And one better, if this same Ignatius Farrugia (of the PN) were to be sentenced wrongly and unashamedly handed a four-day prison sojourn, I have no doubt that Simon Busuttil would have torn apart his Tommy Hilfiger shirt and self-flagellated himself to describe the Putinesque state in which our democracy was floundering.

And of course journalists who disagreed with him would have been labelled lapdogs and poodles of the State.

The only and vital difference is that Ignatius Farrugia is a big hamallu from the South, and the worst crime of all is that he is not a Nationalist, not a Communist, not a member of Opus Dei, or a member of the Horticultural Society.  He is… my God, I dare say it…  Jaqq, a Labourite!!

Whistleblowing, according to which way the wind blows

I could not help noticing that Nationalist MPs were eager to tag none other than that most persecuted of whistleblowers, Edward Snowden, in their tweets soon after the protest held in Valletta. 

To be fair, it was Snowden himself who first re-tweeted a tweet by Nationalist MEP Roberta Metsola of photos of the Valletta protest – and hey presto, there’s a new favourite ‘international’ ally in town.

Cue the likes of Jason Azzopardi – always eager to jump on any bandwagon that will carry that bespectacled oblong mug of his – tagging Snowden and Wikileaks in his own tweet on Panamaleaks and the recent emails disclosed by the Australian Financial Review.

Perhaps few among you may know that it was the Nationalist MEPs themselves, who joined their European People’s Party colleagues to vote (check it out on votewatch.eu) against a resolution calling on EU member states not to criminalise Snowden, who blew the whistle on the United States’s NSA ‘big brother’ programme.

By 285 votes to 281, MEPs decided to call on EU member states to “drop any criminal charges against Edward Snowden, grant him protection and consequently prevent extradition or rendition by third parties, in recognition of his status as whistleblower and international human rights defender”.

Among those who voted against this resolution were David Casa and Roberta Metsola. Therese Comodini Cachia was absent for the vote.

I’m not saying Casa and Metsola did not have their reasons.

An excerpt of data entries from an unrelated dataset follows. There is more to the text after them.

Estimated by a model fitted to DFT

compound	method	remark	result
Cmcm Hf3AlN(001)/Fd-3m LiZn(111) stack	ML-predicted r²SCAN+rVV10	-	work of interfacial separation 2.2 J/m²
Fm-3m PaAs(100)/P4/mmm Ba2Nb5O9(001) stack	ML-predicted r²SCAN+rVV10	-	work of interfacial separation 1.8 J/m²
P63/mcm Ti5Si3(0001) on R-3m Sb(0001)	ML-predicted r²SCAN+rVV10	-	work of interfacial separation 2.2 J/m²
R-3c Al2O3(11-23)/P2/c GdTaO4(010) stack	ML-predicted r²SCAN+rVV10	-	work of interfacial separation 1.4 J/m²
Hf(0001) on an Al-terminated 312 MAX-structured Ti3AlC2(0001) substrate	ML-predicted r²SCAN+rVV10	this method has passed no lab check, and failed one on pairs that react	work of separation (WoS) 3.6 J/m²
I4/mcm Co2B(211) on Fm-3m ZrN(100)	ML-predicted r²SCAN+rVV10	-	work of interfacial separation 3 J/m²
I4/mcm Ta2Si(101)/I4/mcm Co2B(101) stack	ML-predicted r²SCAN+rVV10	-	work of interfacial separation 4.8 J/m²
R-3c Zr3O(0001) on R-3m MgB9N(0001)	ML-predicted r²SCAN+rVV10	this method failed a lab check: work of separation	work of interfacial separation 3.7 J/m²
Fd-3m YNi2(111) on Fm-3m NdSe(100)	ML-predicted r²SCAN+rVV10	-	work of interfacial separation 1.9 J/m²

Surrogate-model predictions

With surrogate r2SCAN+rVV10, we obtain for R-3 MgTiO3(0001) on P-3m1 Pd3P2S8(0001) a work of interfacial separation of 0.16 J m-2.

With surrogate r2SCAN+rVV10, we obtain for cubic SrF2(110) covered by hexagonal NbSi2(10-10) (remark: this method failed a lab check: work of separation) a work of interfacial separation of 0.89 J m-2.

With surrogate r2SCAN+rVV10, we obtain for monoclinic Pt6Si5(001) covered by tetragonal Co2B(110) a work of interfacial separation of 4.73 J m-2.

With surrogate r2SCAN+rVV10, we obtain for cubic Laves phase ZrW2(111) covered by cubic ZrIr3(111) a work of interfacial separation of 5.83 J m-2.

With surrogate r2SCAN+rVV10, we obtain for tetragonal Pd4Se(110) covered by orthorhombic IrGe(011) a work of interfacial separation of 3.1 J m-2.

Calculations on Pm-3m PdCu3(111) on Cmcm HfGe2(010) with surrogate r2SCAN+rVV10 yield a work of interfacial separation of 3.06 J m-2.

Calculations on Ca(001) on top of LiYF4(112) (scheelite structure) with surrogate r2SCAN+rVV10 (remark: this method failed a lab check: a work of adhesion's change between two substrates) yield a work of separation (WoS) of 0.64 J m-2.

With surrogate r2SCAN+rVV10, we obtain for orthorhombic YSi(010) covered by fcc Ac(111) a work of interfacial separation of 1.52 J m-2.

Calculations on Pm-3m HfIr3(110) on Pnma SrSnO3(001) with surrogate r2SCAN+rVV10 (remark: this method failed a lab check: work of separation) yield a work of interfacial separation of 2.8 J m-2.

With surrogate r2SCAN+rVV10, we obtain for face-centered cubic Ni(100) covered by CsCl-type PrCd(100) a work of interfacial separation of 3.56 J m-2.

Calculations on tetragonal TiSb2(101) covered by fcc Rh(100) with surrogate r2SCAN+rVV10 yield a work of interfacial separation of 4.07 J m-2.

With surrogate r2SCAN+rVV10, we obtain for Fm-3m PtIn2(111) on R-3m RbLaO2(0001) (remark: this method failed a lab check: work of separation) a work of interfacial separation of 0.32 J m-2.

They might feel justified about seeing some EU laws extending the surveillance capabilities of intelligence bodies; they might feel that Snowden did more harm than good by showing the scale of mass surveillance of telecommunications and internet traffic inside the EU by the US National Security Agency.

Of course, Manfred Weber himself – the EPP chief – voted against the resolution, when it was especially revealed that the NSA was spying on the EU with the help of the German foreign intelligence agency BND!

Quite amazing if you ask me, especially since Herr Weber felt it fit subsequently to lecture us Maltese on the state of our democracy when Dr Azzopardi had to face the due process of justice on a criminal defamation complaint.

Hold on. Maybe the good people at the European People’s Party could tell Manfred Weber to issue another statement on the crumbling state of democracy in Germany itself: Angela Merkel has agreed to allow prosecutors to pursue a case against comedian Jan Boehmermann for mocking Turkish autocrat Recep Tayyip Erdogan on the public broadcaster ZDF, suggesting that he hits girls, watches child pornography and engages in bestiality. Indeed, that was quite harsh satire, but banned apparently, since the German criminal code prohibits insults against foreign leaders, and even leaves it to the government to decide whether to authorise prosecutors to pursue such cases. Now where’s a foreign interference act when you need one!

But I digress once again. Obviously someone should tell Snowden not to re-tweet just about anything that comes his way. They might be the same people who want him locked in jail.